Weakness - Experiment: The definition of multiple domains(camera) and single source(dataset) may lead people confused about them. In the revised version, we will explicitly clarify the difference between. Also, we will evaluate the effectiveness of our method in the multi-source dataset setting.

审稿意见
3

The paper introduces Adaptive Adversarial Augmentation (AAA) for Heterogeneous Domain Generalization in single-source cross-dataset person re-identification. AAA jointly trains a feature extractor, Domain Adversarial Network (DAN), and Class Adversarial Network (CAN) to enhance robustness to domain shifts and class space changes. Experimental results show that AAA outperforms state-of-the-art methods in large-scale cross-dataset person re-identification benchmarks.

优点

  1. The authors try to solve the most challenging setting in ReID tasks-Single-source cross-dataset ReID that needs to train a model on one source dataset to generalize across multiple unseen target datasets.

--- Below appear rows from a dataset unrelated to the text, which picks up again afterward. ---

{"formula": "Sr2CdTeO6", "sg": "C2/m", "case": "(010) surface, 11.5 Å film", "xc": "r2SCAN", "ionization potential [eV]": 6.31}
{"formula": "Co7RhZn4B4", "sg": "P1", "xc": "HSE06", "calculated band gap [eV]": 0.00}
{"formula": "YCu₃P₂ (112̄0)", "sg": "P3̄m1, no. 164", "case": "7.9 Å thin film", "xc": "HSE06", "remark": "doubtful", "calculated band gap [eV]": 0.21}
{"formula": "YInSe3", "sg": "P3m1", "case": "sheet, 3 layers", "xc": "rVV10", "cleavage energy [J/m²]": 0.56}
{"formula": "CaPtGeSi₂", "sg": "I4mm, no. 107", "xc": "PBEsol", "density of states within about 0.2 eV of the Fermi level [states/eV per atom]": 0.268, "shear modulus (Hill average) [GPa]": 39.80, "Young's modulus (Hill average) [GPa]": 106.0, "elastic constant C11 [GPa]": 146.7, "elastic constant C12 [GPa]": 73.19, "elastic constant C13 [GPa]": 83.06}
{"formula": "Mn₂CoAl", "sg": "F4̄3m, no. 216", "xc": "optB88-vdW", "remark": "doubtful: the moment doesn't fit the electron count, so bands are partly filled on this k-mesh", "largest spin moment on one atom [μB]": 3.020}
{"formula": "BaMgZn₂Ga₂", "sg": "P3̄m1, no. 164", "case": "aluminum on the zinc site (Al_Zn), 1/18 substitution", "xc": "TASK", "density of states within about 0.4 eV of the Fermi level [states/eV per atom]": 0.373}
{"formula": "Y₂CoZn", "sg": "P4/mmm, no. 123", "case": "neutral zinc vacancy (V_Zn), cell size N_atoms = 32", "xc": "r2SCAN", "density of states within about 0.4 eV of the Fermi level [states/eV per atom]": 0.622, "spin polarisation near the Fermi level [%]": 5.38, "net spin moment of the cell [μB]": 6.406, "largest spin moment on one atom [μB]": 1.552}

  2. To solve the above challenge task, the authors propose Adaptive Adversarial Augmentation (AAA), a Heterogeneous Domain Generalization method.

缺点

  1. Validity of the proposed methodology. Since the compared methods all perform poorly, AAA does outperform the others in comparison, but AAA's performance is equally poor, which casts doubt on whether AAA is really effective.

  2. Innovatively it seems to be incremental.AAA compared to the Vanilla-DAN-based method looks like it only reuses the Domain Adversarial Network once more.

问题

There was a great deal of confusion while reading the author's paper and the related literature mentioned:

  1. whether the authors are the first to try to solve the work on Single-source cross-dataset ReID and why there are no other methods to solve this task in the compared approaches.
  2. in the experimental comparisons, the data-enhanced method Random Erasure performs second best, while methods similar to the authors' perform poorly. This is confusing. Random erasure is not designed to work across datasets, methods such as ERM are. Can the authors give some analysis.

伦理问题详情

None

评论

Weakness 1: The performance of all methods is relatively poor since we use ResNet18 as the backbone for all methods. In the revised version, we will use stronger backbones such as ResNet50 or ViT.

Weakness 2: The Class Adversarial Framework is similar to the Classical-DAN framework. However, we adopted it to the Re-ID problem with an extra loss (triplet loss) and a dynamic impact factor. Also, in contrast to DAN, which aims to learn domain-invariant representations, CAN aims to make the model robust to class space changes.

Question 1: We are not the first paper to address the single-source cross-dataset ReID problem. In the revised version, we will explicitly point out the papers included in the related work specifically designed for Single-Source Cross-Dataset ReID.

Question 2: In the revised version, we will analyse why classic methods perform well in certain conditions.

评论

Adding more experiments is great. However, as with other reviewers, innovativeness is questioned. It is recommended that the authors make major improvements in their methodology.